• **TASK 1**
In which period did the basic framework of today's labor and employment law originate, according to the text on labor and employment regulation?
• **TASK 2**
List the first three words of every sentence in the text on labor and employment regulation that contains the word "framework", in order of appearance.

• **TEXT SHOWN**

The new employment system described in Part II has many implications for labor and employment regulation. The basic framework of today's labor and employment law originated in the New Deal period, when President Franklin D. Roosevelt and a Democratic Congress took affirmative steps to assist American workers who had been devastated by the Great Depression. In that decade, three significant labor statutes were enacted and two major Supreme Court opinions rendered that together established a framework for governing labor relations that persists to this day. This framework was based upon the employment relationship that prevailed during the New Deal period – the Taylorist job structures of the internal labor market. It was a framework that was appropriate to long-term employment relationships in stable work environments, but it is a framework that it is becoming increasingly out of date.

• **DATA EXTRACTS**

Calculated properties

InTi₂N (space group R-3m), point defect Al_In, substituted fraction x = 1/7 / DFT (LDA) (remark: doubtful: it includes the strain energy of another functional's geometry) / substitution energy: -0.12 eV
ZrAgPO₅ (space group C2/c), point defect Ge_P, substituted fraction x = 1/4 / MACE-MPA-0 (machine-learned potential) / substitution energy: 3.06 eV
SnZn₂GeAs₄ (space group I-4), point defect Si_Sn, substituted fraction x = 1/5 / DFT-r2SCAN / substitution energy: -0.03 eV
TiV2Ir (space group F-43m), Cr substituting for V (next to 4 Ti and 4 V), 1 in 16 / DFT-HSE06 / substitution energy: 0.82 eV
MgSiPAs (space group I2₁2₁2₁), point defect Se_As, substituted fraction x = 1/10 / vdW-DF-cx (remark: doubtful: it includes the strain energy of another functional's geometry) / substitution energy: 0.30 eV
Au₃PdLa₂Ge₄ (space group P4mm), point defect Ag_Au (5-fold site), substituted fraction x = 1/12 / PET-MAD-S 1.6 (machine-learned potential) / substitution energy: 0.67 eV
BaAuCu (space group P-6m2), Zn substituting for Au, 1 in 8 / DFT-PBEsol / substitution energy: 0.91 eV
LuYLa₂O₆ (space group P2₁/c), point defect Eu_La, substituted fraction x = 1/8 / DFT-HSE06 / substitution energy: 1.76 eV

• **ANSWER 1**
The New Deal period.

• **ANSWER 2**
- The basic framework
- In that decade
- This framework was
- It was a